As with many other things in life, SEO campaigns are affected by many things outside of a business’s control. A boss that doesn’t understand this probably doesn’t understand SEO or even basic digital marketing practices.
As a result, they will probably create a load of unnecessary and ultimately avoidable problems for you. What’s worse is, these problems are not likely to be the ones that help you become better at your job. Instead, they are likely to break you and even cause what useful skills you have to atrophy.
2) Expects SEO Alone to Save Their Failing Business
We’ve noticed a recurring pattern among a lot of companies that suddenly start hiring internal SEO teams out of the blue. Many of them hire SEOs because they are desperate for a cost-effective way to get new leads and they’re usually desperate for leads because they have a serious underlying cashflow problem.
Failure doesn’t necessarily mean that one is a bad boss or even a bad business owner. However, investing in SEO as a lead generation strategy when the business is already in trouble is. SEO is not magic and is unlikely to save a business with poor fundamentals. If they hire you because they’re desperate to save their business, then their desperation (and frustration) is likely to manifest itself in the way they lead.

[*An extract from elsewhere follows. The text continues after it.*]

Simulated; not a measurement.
{"formula": "K2ZnBr4", "space_group": "P2_1", "property": "band gap under pressure", "method": {"name": "r²SCAN+rVV10, from cells of slightly less and more volume with the shape and atoms relaxed, at 0 K", "program": "dft", "known_error": "In our tests of r²SCAN on nine mostly stiff crystals without moments, the gap's dE/d ln V was on average 1.0 eV from the measured one and its dE/dP 7 meV per GPa, though a soft crystal's error per GPa can be many times that."}, "notes": ["The remaining notes are on the crystal's structure and ground state.", "The gap of a halide in r²SCAN+rVV10 is typically 25 to 35% too narrow, by our tests."], "caution": "Some of these results are doubtful; see the notes after them.", "values": {"gap_slope_with_pressure_meV_per_GPa": -19.3, "gap_slope_with_log_volume_eV": 0.27, "least_direct_gap_slope_with_log_volume_eV": 0.27, "hydrostatic_bulk_modulus_GPa": 14.3}, "structure": {"cell": {"a": 7.167, "b": 7.399, "c": 8.934, "beta": 108.71}, "sites": [["K", "2a", 0.2124, 0, 0.05], ["K", "2a", 0.2704, -0.0021, 0.571], ["Zn", "2a", 0.2189, 0.5308, 0.7961], ["Br", "2a", 0.0181, 0.2634, 0.7427], ["Br", "2a", 0.0241, 0.2702, 0.2703], ["Br", "2a", 0.4006, 0.5582, 0.073], ["Br", "2a", 0.419, 0.5506, 0.6272]], "relaxed_in": "r²SCAN+rVV10", "starting_structure": "a measured one from the Crystallography Open Database"}, "ground_state": {"method": "r²SCAN+rVV10", "program": "dft", "energy_above_hull_meV_per_atom": 0, "band_gap_eV": 4.34, "magnetic_order": "none"}, "notes_on_the_results": {"notes": ["With 2% less and more volume (steps of 0.02 in ln V), and the shape and atoms relaxed, the pressure changes by +0.30 and −0.27 GPa, which is a bulk modulus of 14.3 GPa. Each 1% of volume changes a by 0.39%, b by 0.39% and c by 0.19%, and the angles too.", "The r²SCAN+rVV10 gap changes by −7 meV when squeezed and by +4 meV when stretched, so dE/d ln V is 0.27 eV and dE/dP is −19.3 meV per GPa.", "The gap stays direct, so the least direct gap has nearly the same slope.", "A slope of under 1 eV in the volume is within the method's error, so even its sign is unsure."]}, "run_times": {"this_property": ["r²SCAN+rVV10 relaxation in a fixed cell, 7 runs (14 atoms, 90 k-points): from 18 s (1 step) to 35 s (4 steps) on 16 vCPUs (AMD EPYC), summing to 3.3 min.", "r²SCAN+rVV10 single point with band energies, 3 runs (14 atoms, 24 k-points, bands at 36 k-points): 11 to 12 s each on 16 vCPUs (AMD EPYC), summing to 34 s.", "Together these used 62 vCPU-minutes."]}}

3) Expects You to Complete SEO Campaigns Immediately
Just like housekeeping, SEO is a never-ending job. Bosses that don’t understand this probably lack fundamental knowledge about the practice and are probably hiring SEOs with the full expectation of terminating them after a few months or reassigning them to a different set of responsibilities that are completely outside their scope. If this is the case, you may want to look for other job opportunities ASAP.
4) Blames You for Google Algorithm Changes
A boss that punishes you for things that are not within your control is perhaps one of the most frustrating things to deal with. However, this is especially common in the world of digital marketing where the people calling the shots may occasionally ascribe success and failures in search engine optimization to the wrong causes, often in a way that’s little different from superstition.

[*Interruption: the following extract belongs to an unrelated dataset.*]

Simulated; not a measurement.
{"formula": "ZrGeSb", "space_group": "P4/nmm", "property": "surface energy and work function", "of": {"face": "(1 0 0)", "termination": "ZrGeSb, with ZrGeSb at 1.91 Å beneath it as cut"}, "method": {"name": "r²SCAN on a slab", "program": "dft", "known_error": "In our r²SCAN tests, work functions were 0.2 eV too low on average and up to 0.7 (37 faces of 16 crystals), and five elements' mean surface energies within 21% of measurement; compounds' are untested."}, "notes": ["The surface stress is rough: in our test on one face of a metal, it went from 0.8 to 1.9 N/m with the mesh and the thickness.", "The cut breaks 12.0 Zr–Sb (2.96 Å), 6.0 Ge–Ge (2.70 Å) and 6.0 Zr–Ge (2.89 Å) bonds per nm², for the two new faces together.", "The slab is bare and stoichiometric. A learned potential (PET-OMat) chose its cut and starting positions, from which r²SCAN relaxed it. A reconstruction may have been missed, and no other thickness was tried.", "The values leave out spin–orbit coupling."], "structure": {"origin_choice": 2, "cell": {"a": 3.822, "c": 8.7}, "sites": [["Zr", "2c", 0.25, 0.25, 0.2494], ["Ge", "2a", 0.75, 0.25, 0], ["Sb", "2c", 0.25, 0.25, 0.6107]], "relaxed_in": "r²SCAN", "starting_structure": "a calculated one from the Materials Project", "slab": {"atoms": 24, "thickness_A": 15.3, "surface_cell": {"a": 3.82, "b": 8.7, "gamma": 90.0}}}, "values": {"surface_energy_J_per_m2": 1.35, "work_function_eV": 4.14, "tensile_surface_stress_averaged_over_directions_N_per_m": 1.2, "outer_atoms_move_out_from_slab_middle_A": {"Zr": -0.1, "Ge": -0.07, "Sb": 0.06}}, "ground_state": {"method": "r²SCAN", "program": "dft", "energy_above_hull_meV_per_atom": 2, "magnetic_order": "none"}, "notes_on_the_results": {"notes": ["Another cut of this face gives 1.32 J/m²."]}, "run_times": {"this_property": ["The learned potential PET-OMat, first guess at the structure, which DFT may not use (6 atoms): 11 s on 4 vCPUs (AMD EPYC).", "The learned potential PET-OMat, screening and relaxations of candidate slabs, 3 runs (at most 112 atoms): from 27 s (1 face) to 2.3 min (12 faces) on 16 vCPUs, summing to 3.4 min.", "r²SCAN relaxation in a fixed cell, 4 runs (cell with vacuum): from 10 s (12 atoms, 100 k-points, 5 steps) to 2.7 min (48 atoms, 30 k-points, 6 steps) on 16 vCPUs (AMD EPYC), summing to 4.2 min.", "r²SCAN single point, 4 runs: from 18 s (6 atoms, 1,800 k-points) to 53 s (6 atoms, 1,710 k-points) on 4 vCPUs (AMD EPYC), summing to 2.2 min.", "r²SCAN single point, 4 runs: from 21 s (12 atoms, 1,020 k-points) to 2.0 min (48 atoms, 60 k-points, cell with vacuum) on 16 vCPUs (AMD EPYC), summing to 3.6 min.", "Together these used 3.1 vCPU-hours.", "These runs were for 4 cuts of its faces together."]}}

If a boss blames you for things that Google just did to its algorithm, ask yourself if you were hired for psychic abilities. If not, consider developing prescience, educating a boss that obviously doesn’t value logic, or finding a new job.
5) Assumes You Know Everything About SEO
SEO has come a very long way since the 2000s. Back in the day, the bar was comparatively low so more people could credibly claim that they were proficient in all the important areas of SEO, including technical SEO, content marketing, link building, web design, and so on.
However, this no longer is the case. While there are a few incredibly exceptional individuals that can do it all, they are just that — exceptional. So exceptional that they are unlikely to simply work for a run-of-the-mill boss for peanuts. Even then, they are unlikely to beat a team of specialists that have developed intimate knowledge within their specific areas.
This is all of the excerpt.